Tapping into biotechnology: Croda’s report urges cross-industry communication
29 Sep 2022 --- Croda International is releasing its first “Biotechnology: personal care market report,” aiming to assist forward-thinking companies to leverage opportunities provided by biotechnology. The report discusses the potential for innovation, barriers to widespread acceptance and ways to overcome these hurdles.
According to the report, the personal care sector is a bright spot in the global chemicals industry when switching from fossil fuels to bio-based ingredients. Consumer purchasing habits entirely drive this shift. Surprisingly, product performance and sustainability are more important than price.
Opening conversations
Damian Kelly, VP of innovation and technology development at Croda hopes that the reports open new conversations across industries on the benefits of biotechnology and the potential it has to solve long-standing problems.
“At Croda, we have already seen how biotechnology can be used to create differentiated products, especially in personal care. The wider adoption of biotechnology within the personal care market could lead to discoveries and unlock future growth.”
This inaugural report from Croda focuses on potential in the personal care industry. Biotechnology can support sustainability goals and produce novel effects to increase consumer appeal and differentiation of personal care brands.
Overcoming obstacles within biotechnology
While biotechnology capabilities have advanced across the personal care sector, the approach still occupies a niche. It has a range of obstacles, including those related to performance, cost, production at scale and sustainability.
By developing novel biotechnology-derived products and biotechnology-derived replacements for those already in use, personal care companies will be better equipped to meet the consumers’ growing demands for performance and sustainability when these barriers can be overcome.
The report details that if the role of biotechnology in innovative product design is to be fully explored within the personal care sector, it should be driven by market demand. The latter necessitates greater involvement from personal care manufacturers at the design stage to ensure consumer expectations are adequately filtered through innovation processes to underpin the next wave of biotechnology-derived products.
Exchanging information and knowledge
This report urges the creation of independent biotechnology and personal care working groups to bring together FMCG producers and suppliers for a more structured information exchange.
Personal care companies can provide the most recent consumer trends, while businesses with biotechnology capabilities can share the most recent scientific and technological advancements in the field.
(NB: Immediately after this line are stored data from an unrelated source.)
Relaxed surfaces of NaGa5Cu4Cd2 (P4/mbm)

Miller indices refer to the conventional cell with roughly a = 8.7 Å, c = 5.1 Å. A slab's termination, or an adsorbate's site, needn't be the most stable one. Unless it was free, the lattice is the bulk crystal's, which may come from another functional.

A (100) slab (8 Cd, 16 Cu, 20 Ga and 4 Na atoms), relaxed in RPBE:
48
Lattice="8.968 0 0 0 10.5436 0 0 0 23.788" pbc="T T F"
Ga 4.521 7.897 7.37
Na 0.192 0.006 7.624
Ga 7.294 2.689 7.836
Ga 7.163 7.89 7.979
Cd 5.533 5.287 8.696
Cd 5.484 10.523 8.684
Ga 0.729 7.748 8.967
Ga 0.78 2.754 9.122
Cu 3.004 1.269 9.242
Cu 3.076 6.596 9.216
Cu 2.995 9.214 9.164
Cu 3.074 4.005 9.275
Ga 5.16 2.621 9.617
Ga 5.143 7.929 10.129
Cu 7.432 1.294 10.337
Cu 7.48 3.96 10.285
Cu 7.468 6.545 10.293
Cu 7.421 9.294 10.352
Cd 1.125 5.312 10.724
Cd 1.125 10.499 10.805
Ga 2.696 2.613 11.38
Ga 2.769 7.935 11.532
Na 4.499 0.008 11.896
Ga 8.963 2.631 11.929
Na 4.469 5.28 11.892
Ga 0.005 7.903 11.859
Ga 6.199 2.663 12.257
Ga 6.272 7.885 12.408
Cd 7.843 5.228 12.983
Cd 7.843 0.04 13.064
Cu 1.547 4.022 13.436
Cu 1.5 1.273 13.495
Cu 1.536 6.566 13.451
Cu 1.488 9.232 13.503
Ga 3.825 2.658 13.659
Ga 3.808 7.893 14.171
Cu 5.964 6.541 14.546
Cu 5.894 9.276 14.513
Cu 5.892 1.324 14.572
Cu 5.973 3.943 14.624
Ga 8.188 8.026 14.666
Ga 8.239 2.476 14.821
Cd 3.435 0.015 15.092
Cd 3.484 5.251 15.104
Ga 1.805 2.618 15.809
Ga 1.674 7.961 15.952
Na 8.776 5.278 16.164
Ga 4.447 2.625 16.418

A (100) slab with H added as an adsorbate (8 Cd, 16 Cu, 20 Ga, 1 H and 4 Na atoms), relaxed in RPBE with the first 26 atoms held:
49
Lattice="8.968 0 0 0 10.5436 0 0 0 23.788" pbc="T T F"
Ga 4.521 7.897 6.12
Na 0.192 0.006 6.374
Ga 7.294 2.689 6.586
Ga 7.163 7.89 6.729
Cd 5.533 5.287 7.446
Cd 5.484 10.523 7.434
Ga 0.729 7.748 7.717
Ga 0.78 2.754 7.872
Cu 2.995 9.214 7.914
Cu 3.004 1.269 7.992
Cu 3.074 4.005 8.025
Cu 3.076 6.596 7.966
Ga 5.16 2.621 8.367
Ga 5.143 7.929 8.879
Cu 7.48 3.96 9.035
Cu 7.468 6.545 9.043
Cu 7.432 1.294 9.087
Cu 7.421 9.294 9.102
Cd 1.125 5.312 9.474
Cd 1.125 10.499 9.555
Ga 2.696 2.613 10.13
Ga 2.769 7.935 10.282
Na 4.499 0.008 10.646
Na 4.469 5.28 10.642
Ga 0.005 7.903 10.609
Ga 8.963 2.631 10.679
Ga 6.201 2.682 11.016
Ga 6.253 7.837 11.179
Cd 7.825 5.223 11.648
Cd 7.84 0.032 11.804
Cu 1.494 4.021 12.147
Cu 1.522 1.282 12.246
Cu 1.463 6.567 12.187
Cu 1.506 9.228 12.253
Ga 3.832 2.708 12.421
Ga 3.808 7.876 12.895
Cu 5.91 1.34 13.335
Cu 5.915 9.263 13.279
Cu 5.993 6.544 13.367
Ga 8.221 8.046 13.402
Cu 5.993 3.931 13.462
Ga 8.271 2.436 13.557
Cd 3.46 10.542 13.81
Cd 3.285 5.255 13.855
H 6.126 5.269 14.447
Ga 1.801 2.642 14.57
Ga 1.698 7.938 14.715
Na 8.681 5.278 14.903
Ga 4.427 2.489 15.202

A (100) slab with H added as an adsorbate (8 Cd, 16 Cu, 20 Ga, 1 H and 4 Na atoms), relaxed in RPBE with the first 26 atoms held:
49
Lattice="8.968 0 0 0 10.5436 0 0 0 23.788" pbc="T T F"
Ga 4.521 7.897 6.12
Na 0.192 0.006 6.374
Ga 7.294 2.689 6.586
Ga 7.163 7.89 6.729
Cd 5.533 5.287 7.446
Cd 5.484 10.523 7.434
Ga 0.729 7.748 7.717
Ga 0.78 2.754 7.872
Cu 2.995 9.214 7.914
Cu 3.004 1.269 7.992
Cu 3.074 4.005 8.025
Cu 3.076 6.596 7.966
Ga 5.16 2.621 8.367
Ga 5.143 7.929 8.879
Cu 7.48 3.96 9.035
Cu 7.468 6.545 9.043
Cu 7.432 1.294 9.087
Cu 7.421 9.294 9.102
Cd 1.125 5.312 9.474
Cd 1.125 10.499 9.555
Ga 2.696 2.613 10.13
Ga 2.769 7.935 10.282
Na 4.499 0.008 10.646
Na 4.469 5.28 10.642
Ga 0.005 7.903 10.609
Ga 8.963 2.631 10.679
Ga 6.196 2.662 10.985
Ga 6.296 7.864 11.132
Cd 7.863 5.204 11.717
Cd 7.844 0.066 11.797
Cu 1.515 1.309 12.232
Cu 1.569 4.017 12.16
Cu 1.533 6.55 12.215
Cu 1.454 9.298 12.234
Ga 3.848 2.649 12.393
Ga 3.87 7.874 12.811
Cu 5.894 9.294 13.248
Cu 5.902 1.327 13.318
Cu 5.994 6.514 13.294
Cu 6.001 3.928 13.373
Ga 8.124 8.04 13.399
Ga 8.253 2.462 13.6
Cd 3.448 0.017 13.803
Cd 3.521 5.237 13.796
Ga 1.688 8.009 14.358
Ga 1.836 2.642 14.551
Na 8.808 5.294 14.88
Ga 4.472 2.624 15.184
H 1.568 7.721 15.919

While it may serve as a platform for establishing business relationships, its primary intention is to provide a secure environment where partners and competitors may cooperate and share knowledge without the threat of losing a competitive advantage.
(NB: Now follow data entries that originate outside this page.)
Relaxed point defects in Sr3S4Ag2 (R-3m)

Each is one defect in a periodic cell, named by the atoms that it adds and removes. Nearby atoms may have rearranged, and its site needn't be the most stable one. Unless it was free, the lattice is the bulk crystal's, which may come from another functional.

Sr in place of one S atom (Ag14S27Sr22, charge +3, atomic moments summing to 0.2 μB), relaxed in r2SCAN+rVV10:
63
Lattice="-10.6419 3.6865 0 -2.1284 11.0594 0 0 -4.9153 -13.9173" pbc="T T T"
S -4.251 0.007 -12.276
S -10.65 3.69 -12.263
S -2.124 3.691 -12.261
S -8.529 -0.003 -12.22
S -6.384 3.685 -12.243
S -8.518 7.367 -12.245
S -4.245 7.367 -12.229
Sr -6.379 1.226 -10.593
Sr -2.132 1.238 -10.61
Sr -10.65 1.276 -10.597
Sr -8.512 4.922 -10.559
Sr -4.284 4.887 -10.614
Sr -10.609 8.584 -10.613
Sr -6.382 8.608 -10.599
S -2.106 -1.196 -8.872
S -8.561 2.464 -8.86
S -4.276 2.472 -8.864
S -6.33 6.113 -8.859
S -10.623 6.215 -8.859
S -8.523 9.792 -8.866
Ag -4.29 0.002 -7.971
Ag -10.655 3.79 -7.974
Ag -6.428 3.655 -7.948
Ag -8.41 7.335 -7.938
Ag -7.813 0.396 -7.683
Ag -4.949 7.834 -7.657
Ag -2.145 2.782 -7.636
Sr -2.141 6.086 -7.181
Ag -2.122 -0.865 -6.218
Ag -4.51 2.342 -6.157
Ag -8.667 2.63 -6.174
Ag -8.324 9.681 -6.168
Ag -6.399 5.957 -6.123
Ag -10.422 6.19 -6.149
S -2.14 3.749 -5.266
S -4.178 7.323 -5.282
S -10.716 10.995 -5.288
S -4.27 -0.008 -5.182
S -6.492 3.588 -5.208
S -10.677 3.816 -5.203
S -8.377 7.327 -5.203
Ag -2.13 6.134 -4.288
Sr -6.437 1.152 -3.496
Sr -2.168 1.292 -3.486
Sr -8.516 4.909 -3.457
Sr -6.297 8.592 -3.499
Sr -4.523 4.745 -3.419
Sr -10.37 8.441 -3.43
Sr -2.134 8.906 -3.441
S -4.298 2.41 -1.769
S -8.488 2.465 -1.768
S -10.644 6.108 -1.764
S -2.13 6.137 -1.813
S -6.416 6.157 -1.767
S -8.461 9.81 -1.777
S -4.267 9.873 -1.77
Sr -2.139 3.666 -0.073
Sr -4.269 7.382 -0.078
Sr -10.618 11.051 -0.078
Sr -10.64 3.695 -0.04
Sr -6.393 3.682 -0.034
Sr -8.508 7.369 -0.034
Sr -6.39 11.055 -0.046

Sr in place of one S atom (Ag14S27Sr22, charge +1, atomic moments summing to 0.5 μB), loosely relaxed in r2SCAN+rVV10:
63
Lattice="-10.6419 3.6865 0 -2.1284 11.0594 0 0 -4.9153 -13.9173" pbc="T T T"
S -6.562 3.571 -12.274
S -10.659 3.875 -12.255
S -8.315 7.347 -12.254
S -4.236 0.01 -12.156
S -8.613 -0.075 -12.055
S -2.129 3.847 -11.97
S -4.091 7.294 -11.975
Sr -10.505 1.786 -10.479
Sr -4.771 4.606 -10.501
Sr -10.091 8.442 -10.473
Sr -6.417 1.131 -10.413
Sr -8.53 4.985 -10.413
Sr -6.191 8.633 -10.356
Sr -2.146 1.325 -10.347
Sr -2.179 6.11 -10.1
S -10.662 6.24 -8.756
S -6.449 6.184 -8.763
S -1.991 -1.199 -8.747
S -4.319 2.36 -8.739
S -8.405 2.608 -8.734
S -8.334 9.819 -8.712
Ag -10.646 11.067 -8.153
Ag -4.098 -0.052 -7.73
Ag -10.596 3.812 -7.744
Ag -6.312 3.765 -7.664
Ag -2.771 4.088 -7.711
Ag -8.522 7.35 -7.701
Ag -4.187 6.48 -7.647
Ag -1.786 6.249 -6.452
Ag -2.063 -1.37 -6.136
Ag -8.554 2.401 -6.107
Ag -10.769 6.226 -6.128
Ag -8.578 9.87 -6.101
Ag -4.308 2.378 -5.966
Ag -6.48 6.156 -5.939
S -4.265 -0.04 -5.113
S -10.649 3.689 -5.134
S -6.413 3.678 -5.084
S -2.164 3.658 -5.122
S -8.569 7.383 -5.098
S -4.304 7.362 -5.13
S -10.633 11.074 -5.14
Sr -6.389 1.218 -3.452
Sr -2.139 1.206 -3.49
Sr -8.55 4.913 -3.469
Sr -4.249 4.923 -3.476
Sr -10.689 8.607 -3.476
Sr -6.405 8.592 -3.463
Sr -2.151 8.583 -3.507
S -4.245 2.446 -1.697
S -8.52 2.479 -1.714
S -10.692 6.134 -1.711
S -6.402 6.137 -1.7
S -2.134 6.164 -1.686
S -8.535 9.834 -1.711
S -4.234 9.798 -1.7
Sr -8.583 7.344 -0.091
Sr -6.345 11.026 -0.077
Sr -10.632 11.135 -0.056
Sr -10.638 3.683 -0.039
Sr -6.352 3.706 -0.033
Sr -2.148 3.7 -0.007
Sr -4.268 7.345 -0.014

Sr in place of one S atom (Ag14S27Sr22, charge -1, atomic moments summing to 0.5 μB), relaxed in r2SCAN+rVV10:
63
Lattice="-10.6419 3.6865 0 -2.1284 11.0594 0 0 -4.9153 -13.9173" pbc="T T T"
Sr -6.358 -1.219 -13.9
Sr -2.15 -1.207 -13.885
Sr -4.299 2.425 -13.876
Sr -10.625 6.186 -13.915
S -8.578 -0.056 -12.227
S -6.536 3.581 -12.214
S -2.148 3.724 -12.189
S -10.693 3.787 -12.188
S -4.187 7.318 -12.227
S -8.374 7.366 -12.228
S -4.281 -0.009 -12.118
Sr -2.148 6.108 -10.67
Sr -2.209 1.351 -10.355
Sr -4.694 4.594 -10.355
Sr -8.563 4.987 -10.436
Sr -6.122 8.555 -10.353
Sr -10.153 8.469 -10.307
Sr -6.601 1.045 -10.213
Sr -10.584 1.681 -10.223
S -2.078 -1.037 -8.687
S -4.425 2.32 -8.73
S -8.478 2.727 -8.676
S -6.472 6.124 -8.735
S -10.701 6.197 -8.705
S -8.167 9.647 -8.701
Ag -11.208 10.677 -8.228
Ag -2.157 4.317 -8.06
Ag -3.78 6.738 -8.104
Ag -10.622 3.829 -7.669
Ag -8.511 7.257 -7.666
Ag -4.193 0.007 -7.633
Ag -6.361 3.704 -7.642
Ag -4.112 2.56 -6.167
Ag -8.724 9.905 -6.239
Ag -2.09 -1.327 -6.107
Ag -8.547 2.356 -6.12
Ag -10.713 6.246 -6.066
Ag -6.254 6.183 -6.121
Ag -2.079 6.204 -6.031
S -4.26 0.003 -5.078
S -10.641 3.7 -5.069
S -6.371 3.698 -5.073
S -2.127 3.715 -5.104
S -8.517 7.391 -5.09
S -4.246 7.379 -5.128
S -10.637 11.079 -5.113
Sr -6.364 1.232 -3.487
Sr -2.151 1.245 -3.493
Sr -8.498 4.931 -3.498
Sr -4.249 4.927 -3.459
Sr -10.647 8.628 -3.466
Sr -6.391 8.599 -3.497
Sr -2.128 8.592 -3.481
S -8.48 2.455 -1.751
S -4.247 2.454 -1.706
S -6.398 6.146 -1.715
S -10.67 6.172 -1.75
S -2.133 6.164 -1.69
S -8.52 9.831 -1.722
S -4.272 9.792 -1.745
Sr -10.642 3.676 -0.205
Sr -8.58 7.351 -0.008
Sr -6.362 11.014 -0.02

Sr in place of one Ag atom (Ag13S28Sr22, charge +1), loosely relaxed in r2SCAN+rVV10:
63
Lattice="-10.6419 3.6865 0 -2.1284 11.0594 0 0 -4.9153 -13.9173" pbc="T T T"
Sr -6.392 -1.229 -13.903
Sr -8.516 2.453 -13.903
Sr -6.389 6.143 -13.897
Sr -2.128 6.15 -13.889
S -8.508 0.003 -12.186
S -4.254 -0.001 -12.195
S -10.648 3.693 -12.198
S -6.39 3.675 -12.192
S -2.137 3.675 -12.199
S -8.516 7.373 -12.192
S -4.262 7.384 -12.193
Sr -10.644 1.245 -10.48
Sr -6.382 1.228 -10.488
Sr -2.129 1.225 -10.489
Sr -8.516 4.915 -10.483
Sr -4.277 4.908 -10.487
Sr -10.631 8.589 -10.483
Sr -6.389 8.602 -10.49
S -2.132 6.138 -8.9
S -2.119 -1.194 -8.79
S -4.29 2.443 -8.792
S -8.523 2.485 -8.788
S -10.612 6.135 -8.788
S -6.407 6.12 -8.788
S -8.486 9.806 -8.79
Ag -8.266 0.134 -7.902
Ag -2.13 3.431 -7.926
Ag -4.511 7.524 -7.896
Ag -4.252 -0.004 -7.806
Ag -10.645 3.695 -7.802
Ag -6.393 3.675 -7.805
Ag -8.505 7.37 -7.802
Sr -2.136 6.15 -6.203
Ag -2.126 -1.194 -6.089
Ag -8.531 2.482 -6.1
Ag -4.282 2.454 -6.108
Ag -10.637 6.147 -6.101
Ag -6.408 6.127 -6.098
Ag -8.489 9.813 -6.094
S -4.259 0.001 -5.14
S -2.136 3.612 -5.111
S -10.641 3.687 -5.133
S -6.385 3.69 -5.138
S -8.526 7.373 -5.135
S -4.329 7.418 -5.112
S -10.577 11.097 -5.111
Sr -8.514 4.917 -3.462
Sr -6.36 1.247 -3.439
Sr -2.133 1.202 -3.439
Sr -4.312 4.891 -3.388
Sr -10.597 8.566 -3.385
Sr -6.413 8.616 -3.438
Sr -2.128 8.662 -3.387
S -2.131 6.146 -1.768
S -8.509 2.473 -1.72
S -4.252 2.455 -1.709
S -10.637 6.127 -1.719
S -6.402 6.144 -1.721
S -8.516 9.839 -1.714
S -4.263 9.828 -1.707
Sr -2.124 3.687 -0.003
Sr -4.262 7.366 -0.002
Sr -10.646 11.065 0

One interstitial Ag atom (Ag33S64Sr48, charge +1), relaxed in r2SCAN+rVV10:
145
Lattice="-17.027 0 0 -8.5135 -14.7459 0 -8.5135 4.9153 13.9173" pbc="T T T"
Sr -19.151 -11.056 0
Sr -6.392 -11.056 0
Sr -12.771 -0.005 0
S -23.416 -13.518 1.738
S -19.153 -13.518 1.738
S -14.899 -13.516 1.729
S -10.644 -13.516 1.729
S -21.285 -9.827 1.738
S -17.03 -9.832 1.738
S -12.771 -9.832 1.731
S -8.512 -9.831 1.738
S -19.155 -6.142 1.729
S -14.901 -6.143 1.732
S -10.641 -6.142 1.732
S -6.387 -6.142 1.729
S -17.028 -2.458 1.729
S -12.771 -2.454 1.739
S -8.514 -2.458 1.729
S -4.258 -2.457 1.714
Sr -21.285 -12.288 3.419
Sr -21.285 -4.898 3.449
Sr -19.17 -1.236 3.449
Sr -6.373 -1.236 3.449
Sr -25.555 -12.289 3.458
Sr -17.014 -12.289 3.458
Sr -12.771 -12.289 3.462
Sr -23.419 -8.589 3.458
Sr -19.15 -8.588 3.457
Sr -14.894 -8.599 3.461
Sr -10.648 -8.598 3.46
Sr -17.028 -4.914 3.463
Sr -12.771 -4.92 3.462
Sr -8.514 -4.914 3.463
Sr -14.908 -1.24 3.458
Sr -10.635 -1.24 3.458
S -14.897 -11.062 5.139
S -10.645 -11.062 5.139
S -17.028 -7.371 5.14
S -12.771 -7.373 5.144
S -8.514 -7.37 5.139
S -21.284 -7.323 5.118
S -19.159 -3.685 5.133
S -14.901 -3.687 5.14
S -10.641 -3.687 5.14
S -6.383 -3.685 5.133
S -17.069 -0.024 5.12
S -8.474 -0.023 5.12
S -4.258 -0.004 5.132
S -23.398 -11.067 5.161
S -19.17 -11.067 5.16
S -12.771 0.015 5.161
Ag -25.599 -9.797 6.082
Ag -16.971 -9.797 6.083
Ag -12.771 -9.822 6.106
Ag -21.278 -9.65 6.076
Ag -23.427 -6.127 6.105
Ag -19.142 -6.127 6.106
Ag -14.893 -6.147 6.107
Ag -10.649 -6.147 6.107
Ag -21.285 -2.457 6.101
Ag -17.035 -2.477 6.106
Ag -12.771 -2.515 6.086
Ag -8.508 -2.477 6.106
Ag -15.05 1.141 6.077
Ag -10.497 1.138 6.078
Ag -19.177 1.233 6.105
Ag -6.365 1.233 6.105
Ag -12.773 2.465 7.005
Ag -27.694 -11.064 7.803
Ag -14.875 -11.064 7.803
Ag -23.591 -10.955 7.818
Ag -18.974 -10.969 7.82
Ag -12.771 -7.372 7.811
Ag -25.549 -7.348 7.803
Ag -21.284 -7.324 7.824
Ag -17.02 -7.35 7.804
Ag -23.408 -3.683 7.804
Ag -19.161 -3.683 7.804
Ag -14.916 -3.704 7.804
Ag -10.627 -3.703 7.804
Ag -12.778 -0.192 7.832
Ag -21.285 -0.006 7.802
Ag -17.072 -0.025 7.822
Ag -8.472 -0.024 7.823
S -21.285 -9.854 8.749
S -29.798 -9.824 8.778
S -25.591 -9.8 8.795
S -16.979 -9.801 8.795
S -27.674 -6.144 8.778
S -23.414 -6.144 8.769
S -19.155 -6.144 8.769
S -14.896 -6.144 8.779
S -25.543 -2.457 8.77
S -21.285 -2.456 8.766
S -17.027 -2.457 8.77
S -12.771 -2.511 8.794
S -23.413 1.232 8.769
S -19.156 1.232 8.769
S -14.882 1.241 8.751
S -10.661 1.24 8.752
Sr -25.541 -4.915 10.447
Sr -21.284 -4.91 10.447
Sr -17.028 -4.915 10.447
Sr -23.409 -1.23 10.447
Sr -19.16 -1.23 10.447
Sr -21.285 2.459 10.447
Sr -27.686 -8.591 10.464
Sr -23.421 -8.591 10.451
Sr -19.148 -8.591 10.451
Sr -14.883 -8.591 10.464
Sr -12.771 -4.932 10.464
Sr -14.905 -1.241 10.454
Sr -10.638 -1.241 10.453
Sr -17.042 2.461 10.452
Sr -12.771 2.458 10.507
Sr -8.5 2.461 10.453
S -29.798 -7.372 12.2
S -25.542 -7.371 12.182
S -21.285 -7.376 12.171
S -17.027 -7.371 12.181
S -27.669 -3.688 12.182
S -23.414 -3.686 12.177
S -19.155 -3.686 12.177
S -14.901 -3.687 12.182
S -25.545 0.003 12.172
S -21.285 0.003 12.177
S -17.025 0.003 12.172
S -12.771 -0.004 12.176
S -23.411 3.688 12.182
S -19.159 3.688 12.182
S -14.904 3.69 12.175
S -10.638 3.69 12.176
Sr -25.543 -9.829 13.914
Sr -21.285 -9.823 13.913
Sr -17.027 -9.829 13.914
Sr -23.411 -6.141 13.912
Sr -19.158 -6.141 13.912
Sr -25.538 -2.457 13.913
Sr -21.285 -2.457 13.912
Sr -17.032 -2.457 13.913
Sr -12.771 -2.458 13.915
Sr -27.664 1.226 13.913
Sr -23.411 1.227 13.913
Sr -19.159 1.227 13.913
Sr -14.905 1.227 13.913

Additionally, the report adds that government representation in this working group would help ensure that any public investment in, or strategy for, biotechnology is focused on industry growth and economic return.
National funding needed
The report explains that preventing biotechnology from progressing hinders the industry’s growth. For this reason, national public investment is necessary. This goes beyond simply sponsoring sustainable improvements.
Long before conscious consumerism and the desire for a more sustainable way of living emerged, biotechnology processes were in use, the report details.
It has to do with funding a sizable source of potential future innovation. The potential of biotechnology to provide a new toolkit with which to design, build and produce new products and services is what makes it so vital more than any other result of this industry’s rapid growth.
The case for central funding is thus that biotechnology has enormous potential for any economy and serves as a foundation for industry innovation. This will necessitate a coordinated strategy in which all parties can rally behind and participate.
Better strategies would give the fragmented industry greater coherence and focus, as well as greater clarity about the outcomes of a mature world-leading biotechnology sector for any global economy.
Croda propels research
Croda will continue to release reports throughout the series on the use of biotechnology in various industries, including agriculture and home care, after initially concentrating on the personal care market.
Regarding previous biotechnology moves, L’Oréal’s recent annual report unveiled that biotech and eco-solutions “invent the future of beauty.” Meanwhile, Extrait Molecular de Parfum, a new fragrance from US-based Aeir, focuses on using bio-engineered formulas while minimizing the use and extraction of botanicals and lowering carbon footprint.